Stabilisation and public liquidity
In sharp contrast, voices like Aleem Mohammed, chairman of ALM Insurance Services, strongly defended the State’s cautious fiscal approach, urging the public to consider the massive liabilities inherited by the Treasury.
“We took a look at the whole economy, the treasury, the ministries, the different things that are happening. And if you look at all the ministries, state enterprises and all we were pressed and we had a lot of expenses...Nothing is overnight.”
This focus on structural stabilisation was shared by Safraz Ali, a director of the Agricultural Society of T&T (ASTT).
From his perspective, the mid-year budget’s decision to inject capital directly into public sector salaries acts as an indirect stimulus package for domestic food producers and grass-roots vendors.
“The Prime Minister is doing in terms of she is trying her best to encourage investments and so on in the country,” Ali stated as he explained that the mid-year supplementary funds allocated to salary adjustments would rapidly convert into consumer spending within local marketplaces, stating, “...Because now people have more disposable income to buy goods and so on. So in that way, it generates economic activity.”

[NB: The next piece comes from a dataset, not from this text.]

Simulation summary

Within vdW-DF, Pt2Pd2GeSi3 [Pm] ((001) plane strained biaxially by -1%) is found to have a mean density of states in a window of roughly ±0.2 eV centred on EF of 0.297 states/eV per atom.

TaVO5 [Pmn21] was studied in PBE, where its density equals 5.549 g/cm3, its average nearest-neighbor distance equals 1.796 Å, its length of lattice vector a equals 3.765 Å, its length of lattice vector b equals 3.964 Å, its cell parameter along the c axis equals 12.51 Å and its mean bond length between the V site and its 6 nearest neighbours equals 1.957 Å.

Within PBE+D3(BJ), InGaAlP3 [P3m1] (P3m1 chemical order, 17% hetero-pairs) (remark: doubtful: it includes the strain energy of another functional's geometry) is found to have a ΔHf of -0.35 eV atom⁻¹.

Within PBEsol, KLaC2O6 [Cm] (-1.5% biaxial strain in the (001) plane) is found to have a mean atomic volume of 13.2 Å^3/atom.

Fragmented performance review
This deep ideological divide is reflected in the vastly different performance grades assigned to the Ministry of Finance by different sectors of the business community.
Hardath, balancing the immense difficulty of the State’s financial position against the needs of the private sector, offered a moderate evaluation.
“The Government is challenged in terms of economic activity of the country and getting money,” Hardath observed, giving the minister a performance rating of 7.5 out of 10.
Ojeer, looking at the situation from the perspective of an independent businessman seeing little return on state expenditure, was far less forgiving, assigning a flat grade of five out of 10.
“He is working with as little as he has claimed to have, and we hope that somehow, here or there, they will get a handle on things and actually deliver on what they promise,” Ojeer remarked.